Room

Director: Lenny Abrahamson
Starring: Brie Larson, Jacob Tremblay, Sean Bridgers, Joan Allen, William H Macy, Tom McCamus.
Distributor: Independent
Runtime: 118 mins. Reviewed in Feb 2016
| JustWatch |
Rating notes: Mature themes and coarse language

Room is a compelling drama for several reasons. It is memorable for its filmmaking, the acting of its major characters, its testimony to love and courage in the face of harsh reality, and for the powerful emotion it evokes. The film has been nominated for four Oscars at this year’s Academy Awards. But just as importantly Room is worth watching because the story that unravels on screen and defies belief is not a fantasy but real.

Written for the screen by Emma Donoghue and based on her novel, Room is about a 24-year-old woman called Joy (Brie Larson), who is imprisoned in a room cut off from the rest of the world for seven years, during which time she gives birth to a son called Jack (Jacob Tremblay).

Against a confused and murky background we are introduced to Joy (‘Ma’) and Jack through voice-overs, mysterious whispers and narratives that mix common-place instructions (‘Sssh – go back to sleep’) with flights of fancy (‘Good morning rug, plant, lamp, sink, TV, toilet’) and practical intelligence (‘If you don’t mind it doesn’t matter’).

Called ‘Room’, the world that Jack is born into is grubby and cramped, with natural light coming from a skylight in the ceiling through which only the transition from day to night and the passing of the seasons can be observed. ‘Once upon a time before I came into Room’, is the only creation story that Jack knows or can imagine. But this is about to change.

Jack will soon be five, and Ma plans to bake him a birthday cake to celebrate this milestone, with ingredients brought to Room by the mysterious ‘Old Nick’, who supplies all their physical needs. He often sleeps with Ma, during which time Jack is banished to the wardrobe.

As little as we know about Joy and Jack and the facts of their incarceration, we know that Jack is a happy, creative, highly imaginative boy because of the courage and instinctive wisdom of his mother whose sole aim is to protect him physically and emotionally at all costs. Through the power of this imperative, Joy devises a plan that seems to have no chance of succeeding – yet does. Thus half way through the film the story seems to be over. But this isn’t the case at all.

The world outside Room is an alien place for both Jack and his mother. Joy who was seventeen when she was abducted comes back to parents whose own lives have changed radically. Jack with his long hair is perceived as a ‘wolf-child’ or ET, loved and feared, welcomed and rejected, in particular by Joy’s still anguished father (William H Macy). It is Leo (Tom McCamus), the new partner of Joy’s mother Nancy (Joan Allen) who finds a way into Jack’s world through emotional distance and empathy.

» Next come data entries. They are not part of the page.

1. w-ZnO containing uncompensated V_O at 4.17% of the O sites, stress-free, Zn48O46 cell, uniform polarization reversal through the layered hexagonal structure: r2SCAN meta-GGA (remark: the same calculation in r2SCAN+rVV10 missed its lab check; real films switch at far lower fields) forward-switching intrinsic E_c, from the steepest gradient of the energy–polarization path 20.2 MV/cm, backward intrinsic coercive field (maximum-slope estimate from the switching path) 20.1 MV/cm
2. Ce-doped Pca21 ZrO2, 12.5% of cation sites, with (010)-layered dopants occupying adjacent cation planes in sequence, stress-free, Zr28Ce4O64 cell, uniform polarization reversal through the tetragonal structure: r2SCAN meta-GGA (remark: the same calculation in r2SCAN+rVV10 missed its lab check; real films switch at far lower fields) forward-switching intrinsic E_c, from the steepest gradient of the energy–polarization path 6.6 MV/cm, backward intrinsic coercive field (maximum-slope estimate from the switching path) 6.7 MV/cm
3. polar orthorhombic (Pca21) ZrO2 with Mg on 3.12% of the cation sites and compensating vacancies on 1.56% of the O sites, (111) film at -1% biaxial strain, one quasi-random Zr31MgO63 cell, uniform polarization reversal with the polar and spacer layers swapping roles: DFT-LDA (remark: the same calculation in r2SCAN+rVV10 missed its lab check; real films switch at far lower fields) forward-switching intrinsic E_c, from the steepest gradient of the energy–polarization path 9.5 MV/cm, backward intrinsic coercive field (maximum-slope estimate from the switching path) 7.6 MV/cm
4. wurtzite AlN doped with 8.33% Ga on the cation sites, stress-free, one quasi-random Al44Ga4N48 cell, uniform polarization reversal through the layered hexagonal structure: DFT-LDA (remark: the same calculation in r2SCAN+rVV10 missed its lab check; real films switch at far lower fields) forward-switching intrinsic E_c, from the steepest gradient of the energy–polarization path 30.9 MV/cm, backward intrinsic coercive field (maximum-slope estimate from the switching path) 30.9 MV/cm
5. polar orthorhombic (Pca21) Hf0.5Zr0.5O2 with uncompensated vacancies on 1.56% of the O sites, (001) film at -2% biaxial strain, one quasi-random Hf16Zr16O63 cell, uniform polarization reversal with the polar and spacer layers swapping roles: r2SCAN+rVV10 (remark: this method missed its lab check; real films switch at far lower fields) forward-switching intrinsic E_c, from the steepest gradient of the energy–polarization path 15.1 MV/cm, backward intrinsic coercive field (maximum-slope estimate from the switching path) 13.3 MV/cm
6. polar orthorhombic (Pca21) HfO2 with Al on 6.25% of the cation sites and compensating vacancies on 1.56% of the O sites, (111) film at -2% biaxial strain, one quasi-random Hf30Al2O63 cell, uniform polarization reversal through the tetragonal structure: r2SCAN+rVV10 (remark: this method missed its lab check; the polar phase is strongly distorted; the tetragonal structure is distorted; real films switch at far lower fields) forward-switching intrinsic E_c, from the steepest gradient of the energy–polarization path 20.7 MV/cm, backward intrinsic coercive field (maximum-slope estimate from the switching path) 7.6 MV/cm
7. polar orthorhombic (Pca21) HfO2 with Ba on 3.12% of the cation sites and compensating vacancies on 1.56% of the O sites, (001) film at -2% biaxial strain, one quasi-random Hf31BaO63 cell, uniform polarization reversal with the polar and spacer layers swapping roles: r2SCAN+rVV10 (remark: this method missed its lab check; real films switch at far lower fields) forward-switching intrinsic E_c, from the steepest gradient of the energy–polarization path 17.9 MV/cm, backward intrinsic coercive field (maximum-slope estimate from the switching path) 15.3 MV/cm
8. polar orthorhombic (Pca21) HfO2 with Ca on 3.12% of the cation sites and compensating vacancies on 1.56% of the O sites, (001) film at -2% biaxial strain, one quasi-random Hf31CaO63 cell, uniform polarization reversal with the polar and spacer layers swapping roles: r2SCAN meta-GGA (remark: the same calculation in r2SCAN+rVV10 missed its lab check; real films switch at far lower fields) forward-switching intrinsic E_c, from the steepest gradient of the energy–polarization path 15.6 MV/cm, backward intrinsic coercive field (maximum-slope estimate from the switching path) 15.0 MV/cm
9. polar orthorhombic (Pca21) HfO2 with Pb on 3.12% of the cation sites and compensating vacancies on 1.56% of the O sites, stress-free, one quasi-random Hf31PbO63 cell, uniform polarization reversal through the tetragonal structure: GGA-PBEsol (remark: the same calculation in r2SCAN+rVV10 missed its lab check; the tetragonal structure is no minimum here, so the path may pass by others; real films switch at far lower fields) forward-switching intrinsic E_c, from the steepest gradient of the energy–polarization path 16.1 MV/cm, backward intrinsic coercive field (maximum-slope estimate from the switching path) 10.8 MV/cm
10. ZrO2 (polar orthorhombic, No. 29) doped with Ga on 3.12% of cation sites and F on 1.56% of anion sites, stress-free, one quasi-random Zr31GaO63F cell, uniform polarization reversal through the tetragonal structure: r2SCAN meta-GGA (remark: the same calculation in r2SCAN+rVV10 missed its lab check; real films switch at far lower fields) forward-switching intrinsic E_c, from the steepest gradient of the energy–polarization path 8.7 MV/cm, backward intrinsic coercive field (maximum-slope estimate from the switching path) 6.8 MV/cm
11. wurtzite Al0.75Sc0.25N doped with 8.33% Ga on the cation sites, (0001) film at -3% biaxial strain, one quasi-random Al32Sc12Ga4N48 cell, uniform polarization reversal through the layered hexagonal structure: DFT-LDA (remark: the same calculation in r2SCAN+rVV10 missed its lab check; real films switch at far lower fields) forward-switching intrinsic E_c, from the steepest gradient of the energy–polarization path 40.0 MV/cm, backward intrinsic coercive field (maximum-slope estimate from the switching path) 39.9 MV/cm
12. polar orthorhombic (Pca21) ZrO2 with Gd on 6.25% of the cation sites and compensating vacancies on 1.56% of the O sites, stress-free, one quasi-random Zr30Gd2O63 cell, uniform polarization reversal with the polar and spacer layers swapping roles: GGA-PBEsol (remark: the same calculation in r2SCAN+rVV10 missed its lab check; real films switch at far lower fields) forward-switching intrinsic E_c, from the steepest gradient of the energy–polarization path 4.9 MV/cm, backward intrinsic coercive field (maximum-slope estimate from the switching path) 4.9 MV/cm
13. Zr-doped Pca21 HfO2, 75% of cation sites, with (010)-layered dopants occupying adjacent cation planes in sequence, stress-free, Zr24Hf8O64 cell, uniform polarization reversal through the tetragonal structure: GGA-PBEsol (remark: the same calculation in r2SCAN+rVV10 missed its lab check; real films switch at far lower fields) forward-switching intrinsic E_c, from the steepest gradient of the energy–polarization path 12.5 MV/cm, backward intrinsic coercive field (maximum-slope estimate from the switching path) 12.5 MV/cm
14. polar orthorhombic Hf0.5Zr0.5O2 whose cation sites are 3.12% Y and 3.12% Ga, with 1.56% of the O sites vacant to compensate, stress-free, one quasi-random Hf15Zr15YGaO63 cell, uniform polarization reversal with oxygen crossing the cation planes, through Pbcm: r2SCAN+rVV10 (remark: this method missed its lab check; real films switch at far lower fields) forward-switching intrinsic E_c, from the steepest gradient of the energy–polarization path 15.1 MV/cm, backward intrinsic coercive field (maximum-slope estimate from the switching path) 14.6 MV/cm
15. polar orthorhombic (Pca21) Hf0.5Zr0.5O2 with Ga on 6.25% of the cation sites and compensating vacancies on 1.56% of the O sites, stress-free, one quasi-random Hf15Zr15Ga2O63 cell, uniform polarization reversal through the tetragonal structure: GGA-PBEsol (remark: the same calculation in r2SCAN+rVV10 missed its lab check; the tetragonal structure is distorted; real films switch at far lower fields) forward-switching intrinsic E_c, from the steepest gradient of the energy–polarization path 8.4 MV/cm, backward intrinsic coercive field (maximum-slope estimate from the switching path) 5.1 MV/cm
16. polar Pca2₁ orthorhombic ZrO2, (001) film at -3% biaxial strain, uniform polarization reversal with the polar and spacer layers swapping roles: DFT-LDA (remark: the same calculation in r2SCAN+rVV10 missed its lab check; real films switch at far lower fields) forward-switching intrinsic E_c, from the steepest gradient of the energy–polarization path 12.4 MV/cm, backward intrinsic coercive field (maximum-slope estimate from the switching path) 12.5 MV/cm
17. wurtzite Al0.75Sc0.25N doped with 8.33% Gd on the cation sites, stress-free, one quasi-random Al32Sc12Gd4N48 cell, uniform polarization reversal through the layered hexagonal structure: GGA-PBEsol (remark: the same calculation in r2SCAN+rVV10 missed its lab check; real films switch at far lower fields) forward-switching intrinsic E_c, from the steepest gradient of the energy–polarization path 13.9 MV/cm, backward intrinsic coercive field (maximum-slope estimate from the switching path) 13.0 MV/cm
18. polar orthorhombic (Pca21) ZrO2 with Ca on 3.12% of the cation sites and compensating vacancies on 1.56% of the O sites, (001) film at 0% biaxial strain, one quasi-random Zr31CaO63 cell, uniform polarization reversal with oxygen crossing the cation planes, through Pbcm: DFT-LDA (remark: the same calculation in r2SCAN+rVV10 missed its lab check; real films switch at far lower fields) forward-switching intrinsic E_c, from the steepest gradient of the energy–polarization path 15.6 MV/cm, backward intrinsic coercive field (maximum-slope estimate from the switching path) 15.6 MV/cm
19. polar orthorhombic (Pca21) ZrO2 with Al on 6.25% of the cation sites and compensating vacancies on 1.56% of the O sites, (001) film at -2% biaxial strain, one quasi-random Zr30Al2O63 cell, uniform polarization reversal with oxygen crossing the cation planes, through Pbcm: GGA-PBEsol (remark: the same calculation in r2SCAN+rVV10 missed its lab check; real films switch at far lower fields) forward-switching intrinsic E_c, from the steepest gradient of the energy–polarization path 15.2 MV/cm, backward intrinsic coercive field (maximum-slope estimate from the switching path) 11.9 MV/cm
20. polar orthorhombic (Pca21) ZrO2 with Al on 6.25% of the cation sites and Ta on 6.25% of the cation sites, stress-free, one quasi-random Zr28Al2Ta2O64 cell, uniform polarization reversal through the tetragonal structure: r2SCAN meta-GGA (remark: the same calculation in r2SCAN+rVV10 missed its lab check; real films switch at far lower fields) forward-switching intrinsic E_c, from the steepest gradient of the energy–polarization path 7.0 MV/cm, backward intrinsic coercive field (maximum-slope estimate from the switching path) 7.5 MV/cm
21. wurtzite ZnO doped with 16.7% Sr on the cation sites, stress-free, one quasi-random Zn40Sr8O48 cell, uniform polarization reversal through the layered hexagonal structure: r2SCAN+rVV10 (remark: this method missed its lab check; real films switch at far lower fields) forward-switching intrinsic E_c, from the steepest gradient of the energy–polarization path 18.7 MV/cm, backward intrinsic coercive field (maximum-slope estimate from the switching path) 17.0 MV/cm
22. polar orthorhombic (Pca21) HfO2 with Mg on 3.12% of the cation sites and compensating vacancies on 1.56% of the O sites, stress-free, one quasi-random Hf31MgO63 cell, uniform polarization reversal through the tetragonal structure: DFT-LDA (remark: the same calculation in r2SCAN+rVV10 missed its lab check; real films switch at far lower fields) forward-switching intrinsic E_c, from the steepest gradient of the energy–polarization path 15.4 MV/cm, backward intrinsic coercive field (maximum-slope estimate from the switching path) 13.8 MV/cm
23. wurtzite GaN doped with 4.17% B on the cation sites, (0001) film at -2% biaxial strain, one quasi-random Ga46B2N48 cell, uniform polarization reversal through the layered hexagonal structure: DFT-LDA (remark: the same calculation in r2SCAN+rVV10 missed its lab check; real films switch at far lower fields) forward-switching intrinsic E_c, from the steepest gradient of the energy–polarization path 51.6 MV/cm, backward intrinsic coercive field (maximum-slope estimate from the switching path) 51.7 MV/cm
24. HfO2 (polar orthorhombic, No. 29) doped with Ta on 6.25% of cation sites and N on 3.12% of anion sites, stress-free, one quasi-random Hf30Ta2O62N2 cell, uniform polarization reversal with oxygen crossing the cation planes, through Pbcm: GGA-PBEsol (remark: the same calculation in r2SCAN+rVV10 missed its lab check; real films switch at far lower fields) forward-switching intrinsic E_c, from the steepest gradient of the energy–polarization path 18.2 MV/cm, backward intrinsic coercive field (maximum-slope estimate from the switching path) 18.2 MV/cm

One chilling episode is an indictment of the ever-present media and the hunt for news: the stalking outside homes of vans, curious onlookers, journalists and cameras, the damage caused by intrusive questions that become moral judgements, the commodification of one’s pain.

Room was inspired by the revelation that the sexual slavery of women is not as we thought a thing of the past, but alive in our own times, notably in the case of Josef Fritzl in Austria and Ariel Castro in the US.

At the time of writing this review, a doctor in Sweden, Martin Trennebourg, has been accused of kidnapping and raping a woman who he planned to keep as a sex slave in a bunker he had built specially for this purpose on his remote farm in southern Sweden.

Room shows that despite these horrors, adjustment and reorientation is possible in time through love and commitment. But this is never conveyed simplistically. Room is cinematic art and authenticity, not a docudrama. Rather it is a powerful guide to understanding our culture and ourselves.